When Wilson arrived in France for the 1919 peace conference, a reporter traveling with him wrote: “Here and there along the way, peasant families kneel beside the tracks to pray for him and his mission.”
We reasonably detect hypocrisy in Wilson’s proclamations: As the first Southern president since Reconstruction, he championed white supremacy. Knowing so much of America’s sins, we’re ready to be cynical and forget its also irreplaceable historic role promoting human rights.
America’s example and the force with which it has at times promoted democracy has strengthened its spread worldwide, in recent decades in parts of Eastern Europe, Latin America and Africa, where it had not been realized.
But again, today, we are an uncertain trumpet.
If the world’s most powerful nation doesn’t stand consistently and unabashedly for the imperatives of democracy and the inherent rights of the individual, these irreducible predicates of decent lives lose in a world filled with incumbent and aspiring dictators.
Many want to believe President Donald Trump is the problem, and a post-Trump world will inevitably be much better. But it was not Trump but President Barack Obama who, after inspiring the Arab Spring, put America behind the murderous Saudi war against Yemen, abandoned Syrian rebels who trusted in us, made not a peep as Russia invaded Syria to crush that rebellion, and wouldn’t take sides between new Egyptian democracy and U.S.-paid military thugs overthrowing it.
Both administrations reflected the cynicism and failure of imagination that also plagued America and the larger Western world after the Great War. Indifferent leadership of both parties has interchangeably betrayed our values and the world’s people.
As the first and only nation founded on ideals rather than national identity, we need again a change in orientation to the world far more profound than voting Trump out.
The recent murder of journalist Jamal Khashoggi embodies the collapse of American moral authority. After supporting Saudi murder of Yemenis for three years under two supposedly opposite administrations, we finally draw a line when Saudis murder a U.S. resident in a public place?

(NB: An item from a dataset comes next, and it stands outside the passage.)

[B3LYP-D4/C-PCM with no outer waters] [TeO(C6H4O2)(OH)3]⁻(aq), octahedral, singlet, ligand bound by 2 phenolic O; ligand, in any protonation state: catecholate: shortest bond length from Te to the ligand's phenolic O = 2.046 Å, longest bond length from Te to the ligand's phenolic O = 2.055 Å, bond length from Te to oxo = 1.849 Å, shortest bond length from Te to hydroxide = 1.982 Å, longest bond length from Te to hydroxide = 2.005 Å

“Our values are more important than money and jobs,” Republican Sen. Lindsey Graham opined in October. “America’s moral voice is more important to the world than anything.” Can we agree at least on this across the divide?
Democracy, human rights and self-determination are not small matters. What is more important to humanity, beyond basic subsistence and health?

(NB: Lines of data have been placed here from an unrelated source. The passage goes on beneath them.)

Cr2N (P-31m), neutral N vacancy, site 2d at 1/3 2/3 0.5, N-rich by r²SCAN -> formation enthalpy 1.71 eV
GaAlN2 (P3m1), Cr on Ga's site by HSE06 -> (0/1+) charge transition level above the VBM 2.32 eV, donor ionization energy (0/1+) 1.89 eV, acceptor ionization energy (1−/0) 3.45 eV, (1−/0) charge transition level below the CBM 0.76 eV
NaTa3O8 (Ibam), Na vacancy by r²SCAN with HSE06 band edges -> number of unpaired electrons in the +2 charge state 1, number of unpaired electrons in the +1 charge state 0.00, number of unpaired electrons in the -1 charge state 0.00
silver manganese phosphate (AgMnPO4) (P-1), (001) slab, top layer O, then P by r²SCAN+U -> magnetic moment within the atomic spheres of the uppermost Mn atoms 4.05 μ_B
C12H10O2PbS2 (102) (P21/c), top layer H, then 2 H, from the bulk band edges by HSE06 -> electron affinity χ 3.45 eV
OZr4 (0001) (R-3), top layer 3 Zr, then O, 3 Zr and O by r²SCAN -> outward relaxation of surface Zr atoms relative to the slab center -0.08 Å
cubic zinc monosulfide, Al-Cl pair (Al_Zn–Cl_S) by r²SCAN (remark: the host may rearrange around Al_Zn–Cl_S(0)) -> metastable (0/1+) charge transition level above the VBM 2.11 eV
B2Ba2CaO6 (C2/m), N-for-O substitution (N_O), 8j site at (0.02, 0.28, 0.27) by HSE06 -> (0/1+) charge transition level above the VBM 0.84 eV, donor ionization energy (0/1+) 5.06 eV, acceptor ionization energy (1−/0) 2.81 eV, (1−/0) charge transition level below the CBM 3.08 eV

It’s way past time to recognize our friendly dictators and occupiers are, finally, murderers. They need force, and ultimately murder, to keep humans from claiming the natural rights we asserted in the words that gave us life as a nation, “that all men are created equal, that they are endowed by their Creator with certain inalienable rights.”
On the 100th anniversary of the four-year disaster that birthed the modern world, we need to rededicate ourselves so that our nation, and world, in Abraham Lincoln’s words, “shall have a new birth of freedom — and that government of the people, by the people, for the people, shall not perish from the earth.”